Dear Brothers and Sisters, Good afternoon!
I greet all of you and I thank you for taking part in this meeting concerned with the human right to water and the need for suitable public policies in this regard. It is significant that you have gathered to pool your knowledge and resources in order to respond to this urgent need of today’s men and women.
All people have a right to safe drinking water. This is a basic human right and a central issue in today’s world (cf. Laudato Si’, 30; Caritas in Veritate, 27). This is a problem that affects everyone and is a source of great suffering in our common home. It also cries out for practical solutions capable of surmounting the selfish concerns that prevent everyone from exercising this fundamental right. Water needs to be given the central place it deserves in the framework of public policy. Our right to water is also a duty regarding water. Our right to water gives rise to an inseparable duty. We are obliged to proclaim this essential human right and to defend it — as we have done — but we also need to work concretely to bring about political and juridical commitments in this regard.
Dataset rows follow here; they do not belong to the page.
# Adsorption of small molecules: Mg3TeI10, polymorph S1

The nominal charges in Mg3TeI10 are Mg +2, Te +4 and I -1.

## Set-up

The slabs are cut from polymorph S1, as DFT relaxed it. Its indices are those of the surface energies.

The adsorption energy is E = E_both − E_slab − E_molecule, which is negative where the molecule binds. It bears on how the crystal takes to air, and on its use as a sensor or a catalyst.

The face is (001), on its best cut. It is the upper side of the (001) slab, whose other side differs and isn't searched. It is in a slab of 28 atoms whose surface cell is 7.22 by 11.05 Å at 70.9°, with one molecule in it. The sites are searched in PET-MAD, an open machine-learned potential trained on r²SCAN, with the D3 dispersion correction added. In each try the molecule is turned at random, lowered at a random place until it touches, and relaxed together with 15 of the slab's atoms. Those over 4 Å under the top are held. Water is also started split, as OH and H. A molecule counts as split if its own bonds have changed. After each try the molecule is taken away and the face relaxed again. If that lies over 0.05 eV under the clean face, the molecule has also set off a change of the face, and E_slab is the changed face's energy. A try doesn't count if it gains over 6 eV, if it only swaps an H with the slab, or if the molecule or a piece of it ends over 4.5 Å from the slab.

## The search

PET-MAD returned −76.1855 eV for the clean slab, and the following for the molecules alone.

| Molecule | Energy (eV) | Bonds (Å) |
| --- | --- | --- |
| H₂O | −15.3019 | O–H 0.96, O–H 0.96 |
| CO₂ | −24.7570 | C–O 1.16, C–O 1.16 |
| CO | −16.0395 | O–C 1.13 |
| NH₃ | −20.7768 | N–H 1.01, N–H 1.01, N–H 1.01 |

### H₂O

The contacts are the shortest distance from each of the molecule's elements to the slab, and name the molecule's atom first. The height is its mean above the face's outermost atom.

| Started | Ended | Energy (eV) | E_slab (eV) | Adsorption energy (eV) | Its bonds (Å) | Closest contacts (Å) | Height (Å) | Face's largest move (Å) | Counts |
| --- | --- | --- | --- | --- | --- | --- | --- | --- | --- |
| split | whole | −91.6031 | −76.1855 | −0.116 | O–H 0.96, O–H 0.96 | H–I 3.45, O–I 3.72 | 2.82 | 0.04 | yes |
| whole | whole | −91.5940 | −76.1855 | −0.107 | O–H 0.96, O–H 0.96 | H–I 3.13, O–I 3.83 | 2.82 | 0.12 | yes |
| whole | whole | −91.5917 | −76.1855 | −0.104 | O–H 0.96, O–H 0.96 | H–I 3.35, O–I 3.67 | 2.84 | 0.10 | yes |
| whole | whole | −91.5916 | −76.1855 | −0.104 | O–H 0.96, O–H 0.96 | H–I 2.95, O–I 3.81 | 2.91 | 0.11 | yes |
| whole | whole | −91.5916 | −76.1855 | −0.104 | O–H 0.96, O–H 0.96 | H–I 3.27, O–I 3.76 | 2.93 | 0.14 | yes |
| whole | whole | −91.5863 | −76.1855 | −0.099 | O–H 0.96, O–H 0.96 | H–I 2.88, O–I 3.84 | 2.97 | 0.11 | yes |
| whole | whole | −91.5840 | −76.1855 | −0.097 | O–H 0.96, O–H 0.96 | H–I 2.99, O–I 3.76 | 2.91 | 0.10 | yes |
| whole | whole | −91.5818 | −76.1855 | −0.094 | O–H 0.96, O–H 0.96 | H–I 3.38, O–I 3.58 | 2.87 | 0.09 | yes |
| split | whole | −91.5797 | −76.1855 | −0.092 | O–H 0.96, O–H 0.96 | H–I 3.32, O–I 3.72 | 2.99 | 0.11 | yes |
| split | whole | −91.5793 | −76.1855 | −0.092 | O–H 0.96, O–H 0.96 | H–I 2.93, O–I 3.71 | 3.15 | 0.07 | yes |
| whole | whole | −91.5749 | −76.1855 | −0.087 | O–H 0.96, O–H 0.96 | H–I 2.92, O–I 3.73 | 2.87 | 0.09 | yes |
| split | whole | −91.5744 | −76.1855 | −0.087 | O–H 0.96, O–H 0.96 | H–I 2.93, O–I 3.77 | 3.11 | 0.08 | yes |
| split | whole | −91.5742 | −76.1855 | −0.087 | O–H 0.96, O–H 0.96 | H–I 2.90, O–I 3.65 | 3.04 | 0.13 | yes |
| whole | whole | −91.5689 | −76.1855 | −0.081 | O–H 0.96, O–H 0.96 | H–I 2.90, O–I 3.85 | 3.16 | 0.11 | yes |
| split | whole | −91.5663 | −76.1855 | −0.079 | O–H 0.96, O–H 0.96 | H–I 3.14, O–I 3.68 | 2.95 | 0.19 | yes, though still falling |
| split | whole | −91.5661 | −76.1855 | −0.079 | O–H 0.96, O–H 0.96 | H–I 3.05, O–I 3.86 | 2.98 | 0.14 | yes |
| whole | whole | −91.5601 | −76.1855 | −0.073 | O–H 0.96, O–H 0.96 | H–I 2.93, O–I 3.80 | 3.07 | 0.13 | yes |
| whole | whole | −91.5518 | −76.1855 | −0.064 | O–H 0.96, O–H 0.96 | H–I 3.11, O–I 3.78 | 3.19 | 0.09 | yes |
| whole | whole | −91.5484 | −76.1855 | −0.061 | O–H 0.96, O–H 0.96 | H–I 3.31, O–I 3.82 | 3.15 | 0.14 | yes |
| whole | whole | −91.5385 | −76.1855 | −0.051 | O–H 0.96, O–H 0.96 | H–I 3.25, O–I 3.80 | 3.25 | 0.14 | yes |
| whole | whole | −91.5306 | −76.1855 | −0.043 | O–H 0.96, O–H 0.96 | H–I 3.40, O–I 3.91 | 3.50 | 0.15 | yes |
| split | split | −89.0837 | −76.1855 | 2.404 | O–H 0.95 | H–I 1.66, O–Mg 1.79 | 1.15 | 3.28 | yes |
| split | split | −88.3360 | −76.1855 | 3.151 | O–H 0.96 | H–I 1.80, O–I 2.16 | 0.77 | 0.48 | yes |
| split | split | −88.3327 | −76.1855 | 3.155 | O–H 0.96 | H–I 1.80, O–I 2.16 | 0.76 | 0.53 | yes |
| split | split | −88.3254 | −76.1855 | 3.162 | O–H 0.96 | H–I 1.80, O–I 2.16 | 0.74 | 0.64 | yes |
| split | split | −87.1733 | −76.1855 | 4.314 | O–H 1.00 | H–I 1.63, O–I 2.61 | 1.94 | 0.24 | yes, though still falling |
| split | split | −86.9221 | −76.1855 | 4.565 | O–H 0.98 | H–I 1.68, O–I 2.62 | 1.95 | 0.50 | yes, though still falling |
| split | split | −86.9219 | −76.1855 | 4.566 | O–H 0.96 | H–I 1.65, O–I 2.52 | 2.08 | 0.55 | yes, though still falling |

### CO₂

| Started | Ended | Energy (eV) | E_slab (eV) | Adsorption energy (eV) | Its bonds (Å) | Closest contacts (Å) | Height (Å) | Face's largest move (Å) | Counts |
| --- | --- | --- | --- | --- | --- | --- | --- | --- | --- |
| whole | whole | −101.2254 | −76.1855 | −0.283 | C–O 1.16, C–O 1.16 | O–I 3.98, C–I 3.99 | 3.38 | 0.05 | yes |
| whole | whole | −101.2210 | −76.1855 | −0.278 | C–O 1.16, C–O 1.16 | O–I 4.02, C–I 4.33 | 4.10 | 0.07 | yes |
| whole | whole | −101.2161 | −76.1855 | −0.274 | C–O 1.16, C–O 1.16 | C–I 3.92, O–I 4.01 | 3.44 | 0.03 | yes |
| whole | whole | −101.2161 | −76.1855 | −0.274 | C–O 1.16, C–O 1.16 | C–I 3.91, O–I 4.03 | 3.40 | 0.10 | yes |
| whole | whole | −101.2147 | −76.1855 | −0.272 | C–O 1.16, C–O 1.16 | O–I 4.22, C–I 4.28 | 3.94 | 0.04 | yes |
| whole | whole | −101.2115 | −76.1855 | −0.269 | C–O 1.16, C–O 1.16 | O–I 4.11, C–I 4.23 | 3.65 | 0.08 | yes |
| whole | whole | −101.2095 | −76.1855 | −0.267 | C–O 1.16, C–O 1.16 | C–I 3.89, O–I 3.94 | 3.47 | 0.03 | yes |
| whole | whole | −101.2092 | −76.1855 | −0.267 | C–O 1.16, C–O 1.16 | O–I 3.99, C–I 4.18 | 3.93 | 0.08 | yes |
| whole | whole | −101.2070 | −76.1855 | −0.264 | C–O 1.16, C–O 1.16 | O–I 3.93, C–I 4.06 | 4.00 | 0.08 | yes |
| whole | whole | −101.2032 | −76.1855 | −0.261 | C–O 1.16, C–O 1.16 | C–I 3.97, O–I 4.05 | 3.71 | 0.07 | yes |
| whole | whole | −101.2000 | −76.1855 | −0.257 | C–O 1.16, C–O 1.16 | C–I 3.77, O–I 3.89 | 3.56 | 0.06 | yes |
| whole | whole | −101.1962 | −76.1855 | −0.254 | C–O 1.16, C–O 1.16 | C–I 3.68, O–I 3.83 | 3.34 | 0.14 | yes |
| whole | whole | −101.1930 | −76.1855 | −0.251 | C–O 1.16, C–O 1.16 | C–I 3.75, O–I 3.78 | 3.55 | 0.07 | yes |
| whole | whole | −101.1917 | −76.1855 | −0.249 | C–O 1.16, C–O 1.16 | C–I 3.76, O–I 3.93 | 3.62 | 0.08 | yes |

### CO

| Started | Ended | Energy (eV) | E_slab (eV) | Adsorption energy (eV) | Its bonds (Å) | Closest contacts (Å) | Height (Å) | Face's largest move (Å) | Counts |
| --- | --- | --- | --- | --- | --- | --- | --- | --- | --- |
     4.018729604  7.602920600 10.023133491     0.258081164  0.136924828  0.100169615

VASP's OUTCAR for Te, relaxed in r2SCAN+D3(BJ)
  FREE ENERGIE OF THE ION-ELECTRON SYSTEM (eV)
  ---------------------------------------------------
  free  energy   TOTEN  =       -76.8304961246 eV
  energy  without entropy=      -76.8304961246  energy(sigma->0) =      -76.83049612
 Edisp (eV)   -0.60159
  in kB      -0.64178    -0.64178     0.95329     0.00000    -0.00000     0.00000
  external pressure =       -0.11 kB  Pullay stress =        0.00 kB
 VOLUME and BASIS-vectors are now :
 -----------------------------------------------------------------------------
  energy-cutoff  :      600.00
  volume of cell :      102.82
      direct lattice vectors                 reciprocal lattice vectors
     4.483484094 -0.000000000  0.000000000     0.223040827  0.128772681  0.000000000
    -2.241742047  3.882811123  0.000000000     0.000000000  0.257545363  0.000000000
     0.000000000  0.000000000  5.906349718     0.000000000  0.000000000  0.169309311
  length of vectors
     4.483484094  4.483484094  5.906349718     0.257545363  0.257545363  0.169309311

VASP's OUTCAR for Te, relaxed in r2SCAN+D4
  FREE ENERGIE OF THE ION-ELECTRON SYSTEM (eV)
  ---------------------------------------------------
  free  energy   TOTEN  =       -76.7091242884 eV
  energy  without entropy=      -76.7091242884  energy(sigma->0) =      -76.70912429
  Edisp (eV):   -0.47290
  in kB      -0.66759    -0.66759     0.65155    -0.00000    -0.00000    -0.00000
  external pressure =       -0.23 kB  Pullay stress =        0.00 kB
 VOLUME and BASIS-vectors are now :
 -----------------------------------------------------------------------------
  energy-cutoff  :      600.00
  volume of cell :      104.21
      direct lattice vectors                 reciprocal lattice vectors
     4.514278015 -0.000000000  0.000000000     0.221519365  0.127894265  0.000000000
    -2.257139008  3.909479441  0.000000000     0.000000000  0.255788530  0.000000000
     0.000000000  0.000000000  5.905015716     0.000000000  0.000000000  0.169347559
  length of vectors
     4.514278015  4.514278015  5.905015716     0.255788530  0.255788530  0.169347559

Every state is called to implement, also through juridical instruments, the Resolutions approved by the United Nations General Assembly since 2010 concerning the human right to a secure supply of drinking water. Similarly, non-state actors are required to assume their own responsibilities with respect to this right.
The right to water is essential for the survival of persons (cf. Laudato Si’, 30) and decisive for the future of humanity. High priority needs to be given to educating future generations about the gravity of the situation. Forming consciences is a demanding task, one requiring conviction and dedication.
Respect for water is a condition for the exercise of the other human rights (cf. ibid., 30). If we consider this right fundamental, we will be laying the foundations for the protection of other rights. But if we neglect this basic right, how will we be able to protect and defend other rights? Our commitment to give water its proper place calls for developing a culture of care (cf. ibid., 231) and encounter, joining in common cause all the necessary efforts made by scientists and business people, government leaders and politicians. We need to unite our voices in a single cause; then it will no longer be a case of hearing individual or isolated voices, but rather the plea of our brothers and sisters echoed in our own, and the cry of the earth for respect and responsible sharing in a treasure belonging to all. In this culture of encounter, it is essential that each state act as a guarantor of universal access to safe and clean water.